Vantage point

Friday, February 28, 2003


Tomorrow India plays Pakistan in a do-or-die encounter at Supersport Park, Centurion. It is actually just a do-or-die encounter for Pakistan, with India almost sure of a Super Six berth. But an India-Pakistan match, the stakes be big or small is a do-or-die encounter.

What is it with us? Almost 90% of the cricket fans I know are of the opinion - "Does not matter if we reach the semis or win the cup, what matters is that we beat Pakistan." Replace Pakistan with India in this statement and you get what 90% of the fans in pakistan feel.

Today I read a news release by AFP which talked about the sentiment in Pakistan. The fans there, already frustrated with the team's continuous bad performance are in a state of frenzy. The team must win or be prepared for the worst, some fans say. A man, surprisingly, said that it is the duty of the Pakistan team, as true Muslims, to beat the "infidels". I blame Imran Khan for this excessive linkage between cricket and religion. He is the one who had said, "We think of every match against India as jihad, and that is why we believe Allah gives us extra willpower when we play them." I do hope for the sake of both countries that such ultra-spiteful views are held only by a minority in Pakistan.

Then there are those who have been gobbling up propaganda and believing it. A man in Islamabad said,

"I am sure Pakistan will beat India. But I am worried about the Muslims in India, because when that happens, Hindus will kill them in large number in fury."
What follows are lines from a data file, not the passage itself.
r²SCAN predicts that K2Na2LiReO6 (C2/m) has a nearest neighbours (Re–O) of 1.86 Å, a nearest neighbours (Li–O) of 2.16 Å, a nearest neighbours (Na–O) of 2.31 Å and a nearest neighbours (K–O) of 2.54 Å.
r2SCAN+rVV10 predicts that Br4InLiNa2 (Cmcm) has a nearest neighbours (Li–Br) of 2.46 Å, a nearest neighbours (Na–Br) of 2.89 Å and a nearest neighbours (In–Br) of 3.33 Å.
r²SCAN gives ScSn2Y2 (P4/mbm) a nearest neighbours (Sn–Sn) of 2.95 Å, a nearest neighbours (Sc–Sn) of 3.02 Å and a nearest neighbours (Y–Sn) of 3.09 Å.
r²SCAN gives LuMg2Cr3S8 (R-3m) a nearest neighbours (Mg–S) of 2.42 Å, a nearest neighbours (Cr–S) of 2.44 Å and a nearest neighbours (Lu–S) of 2.62 Å.
r²SCAN predicts that Ta2FeRh (P4/mmm) has a nearest neighbours (Ta–Fe) of 2.64 Å and a nearest neighbours (Ta–Rh) of 2.78 Å.
r2SCAN+rVV10 gives C4H10CuN2O4 (C2/m) a nearest neighbours (N–H) of 1.02 Å, a nearest neighbours (H–C) of 1.09 Å, a nearest neighbours (C–O) of 1.24 Å and a nearest neighbours (N–Cu) of 1.98 Å.
r2SCAN+rVV10 gives FrInTe (Cmcm) a nearest neighbours (In–In) of 2.96 Å, a nearest neighbours (In–Te) of 2.97 Å and a nearest neighbours (Fr–Te) of 3.80 Å.
r²SCAN gives Mg2P7Ru12 (P-6) a nearest neighbours (Ru–P) of 2.19 Å and a nearest neighbours (Mg–Ru) of 2.85 Å.
r²SCAN predicts that O6TaTiY (P21/c) has a nearest neighbours (Ti–O) of 1.76 Å, a nearest neighbours (Ta–O) of 1.84 Å and a nearest neighbours (Y–O) of 2.27 Å.
r2SCAN+rVV10 gives NaLaCdCl6 (P-31c) a nearest neighbours (Cd–Cl) of 2.64 Å, a nearest neighbours (La–Cl) of 2.80 Å and a nearest neighbours (Na–Cl) of 2.81 Å.
r2SCAN+U+rVV10 gives Cl6KMgNi (C2) a nearest neighbours (Ni–Cl) of 2.25 Å, a nearest neighbours (Mg–Cl) of 2.41 Å and a nearest neighbours (K–Cl) of 3.06 Å.
r²SCAN gives Ce2ZrSe5 (Pnma) a nearest neighbours (Zr–Se) of 2.68 Å and a nearest neighbours (Ce–Se) of 3.04 Å.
First-principles data

LDA predicts that Ti6CuAl5 (No. 65) has a density of states within about 0.4 eV of the Fermi level of 0.940 states/eV per atom. PBEsol predicts that a vanadium atom occupying a niobium lattice site (site 2 of 2) in Ta2Nb2TiC5 (No. 160) (1/8 substitution) has a density of states within about 0.4 eV of the Fermi level of 0.339 states/eV per atom. HSE06 gives the neutral Cu_Al defect (site 1 of 6) in Ru2Ni3CuAl6 (No. 99) (48-atom host supercell) a density of states within about 0.4 eV of the Fermi level of 0.307 states/eV per atom. BLYP predicts that Zr6N5O (C2/m) has a density of states within about 0.4 eV of the Fermi level of 0.358 states/eV per atom. PBEsol predicts that Zr4RuRh3 (No. 38) has a density of states within about 0.4 eV of the Fermi level of 0.507 states/eV per atom and a highest zone-centre vibration of the computed cell of 234.2 cm⁻¹. HSE06 predicts that the Cl_Te defect (site 3 of 3) in Ag2AlTe3 (No. 9) (1/18 substitution) has a density of states within about 0.4 eV of the Fermi level of 0.385 states/eV per atom. r2SCAN+rVV10+SOC predicts that the Pb_In defect (11-fold site) in Sc3Ni2In4 (No. 174) (1/12 substitution) has a density of states within about 0.4 eV of the Fermi level of 0.364 states/eV per atom. HSE06 predicts that the Na_Sr defect in Sr2RuRhO6 (No. 148) (1/6 substitution) has a density of states within about 0.4 eV of the Fermi level of 0.128 states/eV per atom, a spin polarisation near the Fermi level of -54.02 %, a net spin moment of the cell of 10 μB and a largest spin moment on one atom of 1.723 μB. WC predicts that the neutral V_Ga defect in MgPd4Zn2Ga (No. 123) (32-atom host supercell) has a density of states within about 0.4 eV of the Fermi level of 0.261 states/eV per atom. BEEF-vdW gives BaPbRhGe2 (No. 42) a density of states within about 0.4 eV of the Fermi level of 0.474 states/eV per atom. HSE06 predicts that the neutral V_P defect in Ca2Rh3P (No. 166) (24-atom host supercell) has a density of states within about 0.4 eV of the Fermi level of 0.342 states/eV per atom. r2SCAN predicts that V substituting for Ti (3-fold site) in Ti2CoAl (Cm) (1 in 18) has a density of states within about 0.4 eV of the Fermi level of 0.854 states/eV per atom and a spin polarisation near the Fermi level of -10.14 %.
Crystal; Case; Method; Remark; Absolute vacuum-level difference between the two surfaces [eV]; Shift in bulk-based ionization potential from the bare-slab value (averaged over both surfaces) [eV]
freestanding nanosheet of polar Pmn2_1-phase HfO₂ with (110) faces and 5 cation layers; indexed with a = 3.4 Å, b = 5.1 Å, c = 3.8 Å, coverage of 2 H₂O per 47 Å² on each surface; r²SCAN+rVV10; "not checked against measurements; sensitive to the arrangement of H"; 0.03; -0.35
a free-standing (010) film of 8 cation layers cut from polar orthorhombic (Pca21) ZrO2; polar axis c, with 2 H2O taken up on each face per 27 Å² cell; r²SCAN+rVV10; "not checked against measurements; sensitive to the arrangement of H"; 0.00; -0.41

Task: estimate the PBEsol result for the (100) surface of stishovite (SiO2) (P42/mnm, No. 136) (14.7-Å-thick slab).
Answer: surface energy 1.3 J/m²
Experiment gives SiO2 (amorphous) a mean surface energy of 0.259 J/m² (296 K, heat of solution).

Q: What does vdW-DF-cx give for the (010) surface of LaNiC2 (Amm2) (4.6 Å film) (remark: doubtful: it includes the strain energy of another functional's geometry)?
A: The surface energy is 2.1 J/m².

Q: What does r2SCAN give for TiMo2Si6(001) surface (C222, No. 21) (13.0-Å-thick slab)?
A: The surface energy is 2.2 J/m².

Q: What does PBE+D3(BJ) give for corundum-type Ga2O3(0001) surface (4.5-Å-thick slab)?
A: The surface energy is 1.5 J/m².

Q: What does LAK give for the (311) surface of antifluorite Mg2Ge (Fm-3m) (13.4 Å film) (remark: doubtful: it includes the strain energy of another functional's geometry)?
A: The surface energy is 1.2 J/m².

Task: estimate the PET-OMAD-S (machine-learned potential) result for InGa2As3(110) surface (Cmc21, No. 36) (12.0-Å-thick slab).
Answer: surface energy 0.5 J/m²

Q: What does PET-OMat-S (machine-learned potential) give for Ti2SiTe6(010) surface (C2/m, No. 12) (5.4-Å-thick slab)?
A: The surface energy is 0.4 J/m².

Q: What does PBE give for ordered Mg0.5Cd0.5Te(11-20) surface (P3m1, No. 156) (4.6-Å-thick slab)?
A: The surface energy is 0.2 J/m².

Q: What does EAM (force field) give for epsilon-Fe(0001) surface (3.8-Å-thick slab)?
A: The surface energy is 2.3 J/m².
Experiment gives Fe (Im-3m) a mean surface energy of 2.475 J/m² (extrapolated to 0 K, from the liquid's surface tension).

Task: estimate the PET-MAD-S 1.6 (machine-learned potential) result for PtSeTe(11-20) surface (P3m1, No. 156) (9.8-Å-thick slab).
Answer: surface energy 0.9 J/m²

Q: What does LDA give for AlBN2(11-20) surface (P3m1, No. 156) (5.7-Å-thick slab) (remark: doubtful: it includes the strain energy of another functional's geometry)?
A: The surface energy is 1.0 J/m².

Q: What does r2SCAN+D3(BJ)-ATM give for Y2ScInN4(010) surface (C2/m, No. 12) (8.4-Å-thick slab)?
A: The surface energy is 2.5 J/m².

Q: What does PET-OMat-S+D3(BJ) (machine-learned potential) give for ordered Sc0.8In0.2N(110) surface (I4/mmm, No. 139) (6.8-Å-thick slab)?
A: The surface energy is 1.5 J/m².

Task: estimate the PBEsol result for RuNiSi4(101) surface (P4/mmm, No. 123) (6.4-Å-thick slab).
Answer: surface energy 1.3 J/m²

Q: What does PBEsol give for PtCu2(11-20) surface (P-3m1, No. 164) (6.7-Å-thick slab) (remark: doubtful: it includes the strain energy of another functional's geometry)?
A: The surface energy is 2.2 J/m².

Task: estimate the PBEsol result for CoFe(010) surface (Cmmm, No. 65) (12.0-Å-thick slab).
Answer: surface energy 2.6 J/m²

DFT results

Q: What does PBE+D3(BJ) give for As4S2Se2BrCl3 [Pm]?
A: The mean distance from Br to its 2 nearest neighbours is 2.798 Å and the mean distance from Cl to its 2 nearest neighbours is 2.669 Å.

Task: estimate the r²SCAN+rVV10 result for Al1 Ga4 O12 Sc3 [P1, No. 1].
Answer: hole mass (harmonic mean over directions) 4.207 m_e and energy of mixing from GaAlO3 and GaScO3 in the Cm structure -23.95 meV/atom

Q: What does PBEsol+U give for a neutral Li_i center in Mg1 O2 Zn1 [Cmmm, No. 65] (supercell size: 32 atoms)?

I don't know whether to laugh at the ludicrousness of this staement, or feel offended. This statement is a sad commentary about how much both countries mistrust and misjudge each other. We have grown up believing that the other country is full of devil incarnates, a 'hell on earth' if you will. Sadly, most of us will not be shaken out of this rabid stupour. We will take these prejudices to the grave.

Each year it gets worse, with both countries blaming each other. Even the "talks" that are held once every few years are of a very narrow scope. The major issue is Kashmir, and then something related to defence or trade. But the talks never figure the more important issues, of how to heal the five decade old scars on both sides. How to start on a grassroot level in both countries to uproot this hatred for each other.

Until that happens, no talks will be useful. Even if the Kashmir issue is miraculously solved, the hatred will linger.

Are we condemned to live next to each other locked in a constant contest of "Who hates more?" until the day when Jesus and Kalki come (probably sharing a white horse) to put us out of our misery, and to tell us that each and every one of us 1.2 billion is unworthy of being called a good human being?